[bksvol-discuss] Re: text quality

  • From: Guido Corona <guidoc@xxxxxxxxxx>
  • To: bksvol-discuss@xxxxxxxxxxxxx
  • Date: Thu, 29 Apr 2004 15:51:00 -0500

Yes,  the ranked spelling feature will yield a spelling accuracy rating 
similar to the error rate used by Bookshare.  The recognition stats simply 
indicate how tedious it was for  the OCR engine to complete the job.

Guido
 

Guido D. Corona
IBM Accessibility Center,  Austin Tx.
IBM Research,
Phone:  (512) 838-9735
Email: guidoc@xxxxxxxxxxx

Visit my weekly Accessibility WebLog at:
http://www-3.ibm.com/able/weblog/corona_weblog.html





"Pratik Patel" <pratikp1@xxxxxxxxx> 
Sent by: bksvol-discuss-bounce@xxxxxxxxxxxxx
04/29/2004 03:41 PM
Please respond to
bksvol-discuss


To
<bksvol-discuss@xxxxxxxxxxxxx>
cc

Subject
[bksvol-discuss] Re: text quality






Paul and Noel,
 
Since you've both expressed the same questions, let me ask something in 
return.  How do you characterize your results.  Do you generally gage the 
accuracy of your results via the self-reported recognition stats or by 
looking at amount of spelling mistakes per page when you change various 
settings.  The recognition stats presented by Kurzweil are often 
misleading.  What is given to us often done by getting it from the OCR 
engine in question.  With those types of self reports, there is always a 
matter of accuracy and reliability.  There is also a matter of validity. I 
have experimented with this issue a bit and have found that even with the 
same settings, if you keep on scanning a page a few times the supplied 
stats are different each time, in some cases by a large margin.  However, 
when this issue is looked at from the actual accuracy perspective, it's 
quite reliable to look at the page from different scans with same 
settings.  Even when the Optimize Scanning feature comes up with different 
settings for the same page when using that function several times, the 
accuracy is not effected too often.  The gray scale with 400DPI does make 
a large difference.  Even when I use optimize scanning, I make sure that 
at the end I compare results by using the Gray scale with the 400 DPI.

####################

◆ REQUIRED WORK:
- A) List every person who either sends a message or is greeted by name at the start of one in the email thread on text quality.
- B) According to Guido's reply in the email thread on text quality, what do the recognition stats indicate?

####################

DFT results

compound & space group & case & theory & remark & heat of formation [eV per atom] & expt. \\
\hline
BiPSeTe2 & R3m & - & PBE+D3(BJ) & - & -0.1 & - \\
InSbSeTe₂ & C2/m & - & PBE+D3(BJ) & - & -0.2 & - \\
TaNb3CN3 & R3m & - & MS2 & doubtful: it includes the strain energy of another functional's geometry & -0.9 & - \\
GeZr2TiO8 & Pmm2 & - & DFT (LDA) & - & -3.2 & - \\
IrPt & R3̄m & - & DFT (LDA) & doubtful: it includes the strain energy of another functional's geometry & 0.1 & - \\
BaTiO₃ & Amm2 & - & PW91 & - & -3.2 & BaTiO3 (P4mm): formation enthalpy = -394.8 kcal/mol, or -3.424 eV/atom \\
ZrVSe2Te2 & - & sheet & MACE-MPA-0 (machine-learned potential) & - & -0.8 & - \\
InAsAl₂N₄ & P4̄2m & - & SevenNet-0 (machine-learned potential) & - & -0.4 & - \\
W₄N₃ & I4/mmm & - & DFT (LDA) & doubtful: it includes the strain energy of another functional's geometry & -0.3 & - \\
NiCrP & P6̄2m & - & DFT-PBE & doubtful: it includes the strain energy of another functional's geometry & -0.3 & - \\
Pb₃ZrTi₂O₉ & P4/mmm & - & WC & doubtful: it includes the strain energy of another functional's geometry & -2.4 & - \\
GeSnSSe & Pmm2 & - & PET-OMAD-S (machine-learned potential) & - & -0.3 & - \\
In7As3PSb3 & P1 & - & DFT-PBEsol & doubtful: it includes the strain energy of another functional's geometry & -0.1 & - \\
Bi2Te3-type In2Te3 & R-3m & - & PBE+D3(BJ) & - & -0.3 & In2Te3 (β, F-43m): formation enthalpy = -199 kJ/mol \\
Li3VO4 & Pmn21 & - & PBE+U & - & -2.5 & - \\
NbTiGe₂ & Cmmm & - & vdW-DF-C09 & - & -0.4 & - \\
Zr₅Al₂C₃ & R3̄m & - & PET-OMat-S (machine-learned potential) & - & -0.8 & - \\
PbGeCSe & R3m & - & DFT (LDA) & doubtful: it includes the strain energy of another functional's geometry & 0.4 & - \\
WNbCN & R3m & - & DFT-PBE & - & -0.4 & - \\
TiTa₂Nb₃N₆ & P3m1 & - & rev-vdW-DF2 & doubtful: it includes the strain energy of another functional's geometry & -1.5 & - \\
PtCo2GaAl2 & Cmmm & - & PET-OMat-S (machine-learned potential) & - & -0.6 & - \\
Sn₂GeC & P3m1 & - & PBE+SOC & - & 0.7 & - \\
TaNb₂ReS₈ & P2/m & - & optB88-vdW & - & -1.1 & - \\
LuGa₂AlO₆ & Cm & - & LAK & doubtful: it includes the strain energy of another functional's geometry & -2.9 & - \\
Pb4C3Ge & R3m & - & rev-vdW-DF2 & - & 1.3 & - \\
Zn₄GeSiO₈ & P3m1 & - & SevenNet-l3i5 (machine-learned potential) & - & -1.7 & - \\
PbSi6C7 & R3m & - & DFT-PBE & doubtful: it includes the strain energy of another functional's geometry & 0.2 & - \\
D03 Fe₃Ga & Fm3̄m & - & WC & doubtful: it includes the strain energy of another functional's geometry & -0.1 & - \\
In₂GaN₃ & Cm & - & DFT-PBE & doubtful: it includes the strain energy of another functional's geometry & 0.0 & - \\
MoV₃O₈ & C2/m & - & DFT-r2SCAN & - & -2.5 & - \\
Ca₂Sb & I4/mmm & - & PET-MAD-S 1.6 (machine-learned potential) & - & -1.1 & - \\
HfWO₅ & I4mm & - & r2SCAN+rVV10 & doubtful: it includes the strain energy of another functional's geometry & -2.8 & - \\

compound & symmetry & theory & computed energy gap [eV] & observed \\
\hline
ZrGe$_2$ & P2$_1$/m & HSE & 0.00 & ZrGe2 (oC12 (ZrSi2), Cmcm): band gap 0 eV (a metal, no gap) \\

Task: estimate the r2SCAN result for D022 titanium trialuminide.
Answer: resistivity at 300 K 9.6 μΩ cm
In experiments on TiAl3 (I4/mmm), the resistivity is 20 μΩ cm (film, approximate value).

Q: What does r²SCAN+rVV10 give for AuBiSr2 [No. 139]?
A: The volume is 31.2 Å³/atom.

Q: What does r²SCAN+rVV10 give for LiCd2InTe4 [I-42m]?
A: The calculated least direct gap is 1.62 eV.

Q: What does r2SCAN give for AgORb [No. 139]?
A: The static dielectric constant is 6.1.

Task: estimate the r2SCAN result for tricalcium diantimonide [No. 164].
Answer: formation energy -1.20 eV/atom
Experimentally, it has a formation enthalpy of -728 kJ/mol (La2O3 type (D5_2), 298 K).

Task: estimate the PBEsol result for Al2MgPt2 [No. 164].
Answer: magnetic moment 0.00 μB/atom

Task: estimate the r²SCAN+rVV10 result for Rb3TaS4 [Pnma].
Answer: density 3.72 g/cm³, energy above competing phases -209 meV/atom and cohesive energy 4.37 eV/atom

Q: What does r²SCAN with spin-orbit coupling give for InTe [P-3m1]?
A: The inversion energy by r2SCAN (negative if inverted) is 0.47 eV.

Simulation summary

Ti<sub>4</sub>Ni<sub>5</sub>Ag<sub>3</sub>Al<sub>4</sub> [#215]
functional: LDA
remark: doubtful: it includes the strain energy of another functional's geometry
E<sub>mix</sub> (ref. TiAg<sub>2</sub>Al and TiNi<sub>2</sub>Al, both Fm-3m): 59.06 meV atom⁻¹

####################

◆ RESPONSES BY TASK:
- A) Guido Corona, Pratik Patel, Paul and Noel.

- B) They indicate how tedious it was for the OCR engine to complete the job.